Occasional musings, Geistesblitze, photos, drawings etc. by a "resident alien", who has landed on American soil from a far-away planet called "Germany".

Sunday, June 30, 2013

Learning a Foreign Language Through Poetry

Guest post by Laraine Flemming
Laraine's text is longer than my usual posts and therefore opens in a new window.

I wholeheartedly agree with her assessment of the value of memorizing poems, not only to assist in learning a foreign language, but also to make you appreciate the finer points of your own language. I believe I have an ear for the rhythm and melody that can be achieved in a text, and I think one reason is that we had to memorize poems in school and recite them aloud. That way, I started to see the expressive potential of different meters and to the present day, I 'hear' the sentences that I write down. I attribute this directly to my experience with reciting poems.

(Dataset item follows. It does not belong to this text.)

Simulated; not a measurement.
{"material": "amorphous SiO₂/largely crystalline HfO₂ with an oxide layer of 75% Dy and 25% Sr", "family": "dipole layers between amorphous silica and largely crystalline hafnia", "design": {"dopant": "Dy", "codopant": "Sr", "share": 25}, "added_cations_1e14_per_cm2": {"Dy": 5.44, "Sr": 1.81}, "method": "Learned potentials made this structure. NEP89 quenched the two films, and PET-MAD relaxed them, and then, with every mass set to 25 u, melted the middle of the stack at 5000 K, held it at 3200 K for 4.5 ps, cooled it to 1400 K in 9 ps and then to 100 K, and relaxed it. r²SCAN in our DFT code at 500 eV (PAW, Γ point, dipole correction) then relaxed it for up to 12 steps, towards 0.12 eV/Å. Atoms tagged 0 stayed where the potentials put them, and those tagged 2 moved as one body. The undoped stacks' and crystalline oxides' values were calculated beforehand in our DFT code, with the same PAW files. A threshold shift is the vacuum step of a blank, which is the same stack with a layer of HfO₂, less this stack's. The learned potential is poor for open 4f shells, so it melted Y in place of Dy, and only the DFT relaxation tells the two apart. There Dy is trivalent, with its 4f electrons held in the core, so their levels are left out of the gap.", "check_against_measurements": "This method missed its check: for six elements, differences between mean shifts were 0.32 V off, where 0.25 was allowed and predicting no change gives 0.44. That supports a large change's direction, and not its size. The other quantities are unchecked. Measured with Dy alone, in other stacks: about −0.25 V from a 1 nm cap, of which an unknown share reached the interface (Van Elshocht et al., Journal of Vacuum Science and Technology B 27, 209, 2009). Measured with Sr alone, in other stacks: the most negative of five caps of unknown dose (Kirsch et al., Applied Physics Letters, 2008), whose shifts were 0.25 to 0.6 V in size (Sivasubramani et al., VLSI Symposium 2007).", "limits": "There is no silicon channel, gate metal or fixed charge, and the layer was put at the interface by hand. The potentials have no explicit long-range electrostatics. PET-MAD's energies favour large dipoles more than r²SCAN's do, so it probably exaggerates differences between layers. The slab's free faces can set its gap. The melt's height is fixed by an assumed volume for each oxide, which the added thickness mostly repeats.", "note": "This is one small glass. Its step scatters from glass to glass by 0.6 to 1.2 V, depending on the layer, so only the mean of many is a prediction. A state's shares are as our DFT code divides it among the atoms, and another division would give other shares.", "caution": "Some of these results are doubtful; see the notes after them.", "zero_of_the_shifts": "The blank only adds HfO₂ to HfO₂, which should shift nothing, yet its vacuum step lies 0.26 ± 0.05 V from that of the stack with no layer, for an unknown cause. So the zero of these shifts is unsure by about that much, and those from the blank were mostly more negative than the measured ones.", "threshold_shift_of_all_cells_V": {"mean": -0.654, "standard_error": 0.077, "cells": 128, "mean_from_the_stack_with_no_layer": -0.39}, "r2SCAN": {"vacuum_step_hafnia_less_silica_eV": -1.746, "slab_gap_eV": 3.872, "highest_filled_state_shares": {"O": 0.94, "Si": 0.0, "Hf": 0.01, "Dy": 0.04, "Sr": 0.01}, "lowest_empty_state_shares": {"O": 0.39, "Si": 0.0, "Hf": 0.61, "Dy": 0.0, "Sr": 0.0}, "threshold_shift_V": -0.084, "largest_force_left_eV_per_angstrom": 0.068, "dopants": {"Dy": {"effective_coordination_number": 5.03, "oxygen_bond_angstrom": 2.249, "share_of_its_oxygens_on_Si": 0.58, "share_of_its_oxygens_on_Hf": 0.54}, "Sr": {"effective_coordination_number": 6.36, "oxygen_bond_angstrom": 2.594, "share_of_its_oxygens_on_Si": 0.69, "share_of_its_oxygens_on_Hf": 0.31}}, "Si_O_Si_bridges": 41, "oxygens_on_one_Si": 15, "O_O_bonds": 0}, "structure_from_the_learned_potentials": {"cell_angstrom": [10.5, 10.5, 29.0], "elements": "O O Si O O Si O O O O Si Si O Si O O Si Si Si O Si O O O Si Si O O O O Si Si O O O O Si O O O O O Si O Si Si O Si O O O O Si O O O O O O O O Si O Si Si Si O O Si O O O O O Hf O O O O O O Hf Hf Hf Hf O Hf Hf O O O O O O O Hf O Hf O O O O O O Hf O Hf Hf O O Hf O Hf O O O O O Hf Hf Hf O O Hf O O O Hf O O O Hf Hf O O Hf O O O O Hf Hf O O O Dy O Dy Dy O O O Dy Dy Sr O Sr O O O O Dy O", "tags": "1001110011011110011100101001010001101000000101000011000101100111111101012112212121111221111122222121122112221122212211111111222211122122121122221111111111111111111", "positions_angstrom": [[1.152, 6.44, 11.576], [4.109, 6.675, 7.403], [1.584, 4.051, 7.926], [9.344, 0.901, 14.099], [0.052, 3.327, 15.818], [1.363, 4.909, 11.096], [2.352, 7.379, 5.65], [8.678, 5.124, 7.543], [3.805, 2.0, 10.118], [8.79, 3.26, 9.607], [1.629, 8.667, 6.37], [9.205, 3.856, 16.419], [2.657, 4.47, 12.012], [1.92, 8.802, 9.542], [5.721, 9.464, 12.317], [1.655, 8.47, 7.997], [7.398, 9.168, 8.459], [5.251, 6.267, 14.41], [8.143, 1.395, 13.07], [4.239, 2.553, 12.716], [3.836, 0.393, 6.228], [2.869, 3.189, 7.458], [6.668, 7.01, 14.14], [0.127, 3.354, 7.762], [3.606, 3.991, 13.254], [7.943, 5.652, 6.179], [7.91, 9.407, 5.359], [2.378, 10.362, 9.7], [6.96, 10.434, 7.539], [0.561, 8.667, 10.457], [5.672, 6.67, 7.823], [6.789, 10.482, 5.918], [5.194, 10.15, 5.678], [3.051, 7.833, 10.097], [3.927, 7.085, 14.017], [5.534, 3.272, 6.584], [0.812, 7.995, 11.937], [0.074, 8.82, 5.882], [6.182, 8.06, 8.519], [6.534, 6.389, 6.492], [7.602, 4.289, 5.307], [2.514, 9.981, 5.976], [3.943, 3.288, 6.229], [5.016, 10.159, 10.079], [9.007, 8.393, 6.085], [6.4, 10.413, 11.12], [3.984, 0.674, 7.834], [2.973, 6.073, 6.397], [8.116, 2.613, 7.21], [3.692, 1.853, 5.474], [8.441, 2.8, 12.275], [1.678, 4.494, 9.547], [9.042, 3.619, 8.058], [3.614, 4.779, 5.575], [7.008, 1.477, 5.274], [5.727, 6.653, 11.195], [8.846, 6.849, 5.532], [2.858, 3.943, 14.631], [10.391, 4.266, 11.451], [8.65, 8.45, 7.684], [5.913, 5.393, 8.791], [3.822, 0.525, 9.422], [7.862, 0.13, 12.118], [8.859, 3.852, 11.112], [4.883, 2.525, 11.19], [6.185, 5.323, 10.436], [10.049, 8.204, 12.916], [5.371, 4.006, 10.859], [7.038, 2.917, 6.044], [7.493, 9.606, 10.019], [1.665, 5.462, 7.148], [6.157, 1.554, 11.212], [0.461, 5.856, 23.72], [9.188, 7.504, 17.904], [2.763, 4.06, 19.608], [8.101, 7.597, 21.711], [5.381, 0.602, 21.906], [1.4, 5.791, 16.935], [8.146, 2.345, 23.665], [3.935, 7.404, 18.005], [0.456, 2.356, 23.725], [5.207, 9.287, 17.68], [2.777, 7.476, 19.665], [0.163, 6.042, 18.409], [5.385, 5.844, 18.244], [0.454, 9.358, 23.726], [6.853, 4.096, 23.292], [7.862, 7.738, 19.534], [9.285, 9.305, 20.023], [3.693, 9.304, 19.982], [5.296, 5.772, 15.986], [6.559, 4.163, 17.901], [8.101, 4.094, 21.707], [8.145, 9.342, 23.671], [5.38, 4.102, 21.902], [1.603, 7.607, 23.297], [0.131, 0.604, 21.909], [2.787, 0.7, 19.497], [2.851, 7.613, 21.71], [1.986, 2.532, 18.612], [9.396, 4.36, 17.994], [8.101, 0.593, 21.713], [5.38, 7.605, 21.904], [9.215, 2.39, 20.1], [5.196, 2.521, 18.209], [0.128, 7.606, 21.91], [4.265, 2.352, 22.192], [6.852, 7.597, 23.296], [4.015, 4.241, 18.064], [6.832, 2.113, 19.31], [1.601, 0.606, 23.3], [8.15, 5.841, 23.666], [9.516, 2.351, 22.194], [6.557, 7.543, 17.684], [5.704, 2.35, 23.72], [2.897, 9.358, 23.67], [4.074, 2.427, 20.087], [1.287, 10.468, 18.566], [8.03, 4.069, 19.541], [10.477, 9.281, 17.678], [8.182, 0.592, 15.887], [9.075, 0.392, 17.764], [8.374, 5.092, 15.711], [8.186, 0.602, 19.586], [2.852, 4.104, 21.706], [2.902, 5.857, 23.661], [2.899, 2.36, 23.668], [9.518, 5.85, 22.194], [6.806, 5.925, 19.693], [4.136, 9.07, 16.083], [4.114, 5.855, 20.05], [9.514, 9.353, 22.197], [6.85, 0.597, 23.297], [6.787, 9.507, 19.338], [5.708, 5.85, 23.716], [4.269, 5.853, 22.188], [9.279, 5.824, 20.076], [0.13, 4.101, 21.908], [1.552, 5.636, 19.795], [1.128, 8.755, 16.117], [1.606, 4.104, 23.295], [4.264, 9.354, 22.195], [5.703, 9.35, 23.723], [2.851, 0.611, 21.713], [8.126, 2.613, 16.399], [7.944, 7.326, 15.95], [5.088, 4.8, 13.597], [6.422, 3.679, 15.372], [4.117, 8.037, 11.868], [2.021, 8.77, 12.748], [6.502, 10.227, 16.423], [6.968, 1.652, 14.216], [2.76, 7.328, 16.002], [2.016, 2.695, 16.143], [7.811, 7.896, 12.047], [9.126, 9.261, 15.751], [4.57, 0.455, 14.597], [2.052, 0.893, 14.995], [1.062, 7.895, 18.782], [7.779, 5.118, 10.998], [4.332, 0.616, 18.186], [0.61, 9.911, 14.3], [4.975, 2.39, 16.232]]}, "structure_after_r2SCAN": {"cell_angstrom": [10.5, 10.5, 29.0], "elements": "O O Si O O Si O O O O Si Si O Si O O Si Si Si O Si O O O Si Si O O O O Si Si O O O O Si O O O O O Si O Si Si O Si O O O O Si O O O O O O O O Si O Si Si Si O O Si O O O O O Hf O O O O O O Hf Hf Hf Hf O Hf Hf O O O O O O O Hf O Hf O O O O O O Hf O Hf Hf O O Hf O Hf O O O O O Hf Hf Hf O O Hf O O O Hf O O O Hf Hf O O Hf O O O O Hf Hf O O O Dy O Dy Dy O O O Dy Dy Sr O Sr O O O O Dy O", "tags": "1001110011011110011100101001010001101000000101000011000101100111111101012112212121111221111122222121122112221122212211111111222211122122121122221111111111111111111", "positions_angstrom": [[1.352, 6.372, 11.62], [4.109, 6.675, 7.403], [1.584, 4.051, 7.926], [9.515, 0.854, 13.949], [0.247, 3.293, 15.491], [1.453, 4.856, 11.082], [2.352, 7.379, 5.65], [8.678, 5.124, 7.543], [3.853, 1.962, 10.097], [8.81, 3.253, 9.605], [1.629, 8.667, 6.37], [9.401, 3.766, 16.132], [2.74, 4.316, 11.941], [1.964, 8.755, 9.533], [5.857, 9.507, 12.331], [1.655, 8.47, 7.997], [7.398, 9.168, 8.459], [5.434, 6.186, 14.185], [8.3, 1.371, 12.964], [4.384, 2.477, 12.655], [3.836, 0.393, 6.228], [2.869, 3.189, 7.458], [6.838, 6.952, 13.935], [0.127, 3.354, 7.762], [3.772, 3.941, 13.146], [7.943, 5.652, 6.179], [7.91, 9.407, 5.359], [2.409, 10.317, 9.732], [6.96, 10.434, 7.539], [0.619, 8.561, 10.457], [5.672, 6.67, 7.823], [6.789, 10.482, 5.918], [5.194, 10.15, 5.678], [3.119, 7.791, 10.03], [4.098, 6.987, 13.802], [5.534, 3.272, 6.584], [0.928, 7.904, 11.931], [0.074, 8.82, 5.882], [6.182, 8.06, 8.519], [6.534, 6.389, 6.492], [7.602, 4.289, 5.307], [2.514, 9.981, 5.976], [3.943, 3.288, 6.229], [5.023, 10.105, 10.128], [9.007, 8.393, 6.085], [6.501, 10.416, 11.097], [3.984, 0.674, 7.834], [2.973, 6.073, 6.397], [8.116, 2.613, 7.21], [3.692, 1.853, 5.474], [8.514, 2.836, 12.262], [1.721, 4.474, 9.529], [9.042, 3.619, 8.058], [3.614, 4.779, 5.575], [7.008, 1.477, 5.274], [5.793, 6.655, 11.165], [8.846, 6.849, 5.532], [3.096, 3.997, 14.558], [10.443, 4.299, 11.422], [8.65, 8.45, 7.684], [5.913, 5.393, 8.791], [3.848, 0.48, 9.421], [8.014, 0.144, 11.982], [8.918, 3.879, 11.087], [4.981, 2.488, 11.11], [6.232, 5.318, 10.412], [10.158, 8.087, 12.9], [5.44, 3.979, 10.798], [7.038, 2.917, 6.044], [7.526, 9.577, 10.0], [1.665, 5.462, 7.148], [6.277, 1.551, 11.059], [0.614, 5.689, 23.439], [9.355, 7.348, 17.648], [2.926, 3.922, 19.334], [8.255, 7.43, 21.43], [5.534, 0.435, 21.625], [1.609, 5.627, 16.746], [8.299, 2.178, 23.385], [4.09, 7.232, 17.726], [0.609, 2.189, 23.444], [5.343, 9.123, 17.454], [2.941, 7.309, 19.387], [0.332, 5.904, 18.172], [5.554, 5.689, 17.954], [0.607, 9.192, 23.445], [7.007, 3.93, 23.012], [8.015, 7.574, 19.26], [9.452, 9.142, 19.735], [3.874, 9.137, 19.688], [5.502, 5.667, 15.75], [6.726, 4.003, 17.616], [8.255, 3.927, 21.427], [8.299, 9.175, 23.39], [5.534, 3.935, 21.622], [1.757, 7.44, 23.016], [0.284, 0.437, 21.628], [2.963, 0.55, 19.233], [3.004, 7.446, 21.429], [2.154, 2.389, 18.352], [9.587, 4.223, 17.722], [8.254, 0.426, 21.432], [5.534, 7.438, 21.624], [9.365, 2.236, 19.828], [5.35, 2.371, 17.94], [0.282, 7.439, 21.629], [4.419, 2.185, 21.911], [7.005, 7.43, 23.015], [4.177, 4.089, 17.782], [6.996, 1.952, 19.017], [1.755, 0.44, 23.019], [8.304, 5.674, 23.385], [9.67, 2.184, 21.914], [6.731, 7.412, 17.438], [5.858, 2.183, 23.439], [3.05, 9.191, 23.39], [4.231, 2.279, 19.814], [1.448, 10.326, 18.343], [8.204, 3.906, 19.244], [10.624, 9.151, 17.485], [8.326, 0.482, 15.704], [9.252, 0.29, 17.544], [8.544, 5.004, 15.466], [8.319, 0.444, 19.331], [3.005, 3.938, 21.426], [3.055, 5.69, 23.38], [3.052, 2.193, 23.388], [9.672, 5.684, 21.913], [6.974, 5.76, 19.408], [4.282, 8.933, 15.854], [4.28, 5.691, 19.773], [9.668, 9.186, 21.916], [7.004, 0.43, 23.016], [6.941, 9.347, 19.115], [5.861, 5.683, 23.436], [4.422, 5.686, 21.908], [9.437, 5.656, 19.808], [0.284, 3.934, 21.628], [1.709, 5.484, 19.565], [1.288, 8.64, 15.926], [1.76, 3.937, 23.014], [4.418, 9.187, 21.915], [5.857, 9.183, 23.443], [3.005, 0.444, 21.433], [8.341, 2.514, 16.15], [8.146, 7.238, 15.698], [5.284, 4.719, 13.391], [6.603, 3.583, 15.149], [4.247, 8.101, 11.756], [2.136, 8.728, 12.696], [6.664, 10.093, 16.246], [7.101, 1.543, 14.083], [2.896, 7.197, 15.739], [2.19, 2.673, 15.964], [7.963, 7.868, 11.909], [9.302, 9.182, 15.555], [4.723, 0.359, 14.428], [2.223, 0.858, 14.849], [1.212, 7.752, 18.567], [7.833, 5.138, 10.965], [4.486, 0.472, 17.919], [0.78, 9.881, 14.175], [5.16, 2.267, 15.986]]}, "notes_on_the_results": {"known_limit": "Where our DFT code holds a lanthanide's 4f shell in the core, it uses pslibrary's PAW files with an added f projector. That projector was set by agreement with VASP, so a repeat in VASP isn't wholly independent. "}, "run_times": ["melt and quench of 2 cells with the learned potential PET-MAD, 64 runs (163 atoms): 3,008 to 5,317 s each on 4 vCPUs (AMD EPYC, Intel Xeon).", "r²SCAN relaxation in our DFT code, 128 runs (163 atoms): 132 to 800 s each on 16 vCPUs (AMD EPYC, Intel Xeon).", "HSE06 single point in our DFT code, 4 runs (163 atoms): 485 to 1,202 s each on 16 vCPUs (AMD EPYC, Intel Xeon)."]}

To me, the claim that one doesn't learn anything from memorizing poems is dubious, to say the least. It's just one of the many ways in which education has been dumbed down over the last decades based on spurious claims that do not hold up to scrutiny.

Thursday, June 6, 2013

Word of the Month: Unglücksrabe

Word of the Month: Index

A Pechvogel was the first 'compound creature' I drew and posted on my blog. I'm finally getting around to giving him a companion in misery. Unglück is the opposite of Glück (good fortune, luck), and we encountered a Rabe (raven) already in connection with Rabeneltern. Like a Pechvogel, an Unglücksrabe is a person who has run into some misfortune—he and a Pechvogel are partners in bad luck.



The most famous Unglücksrabe in German literature is Hans Huckebein, the anti-hero of a story told in pictures by Wilhelm Busch. I have to do some more research to find out why ravens are associated with bad luck in this expression.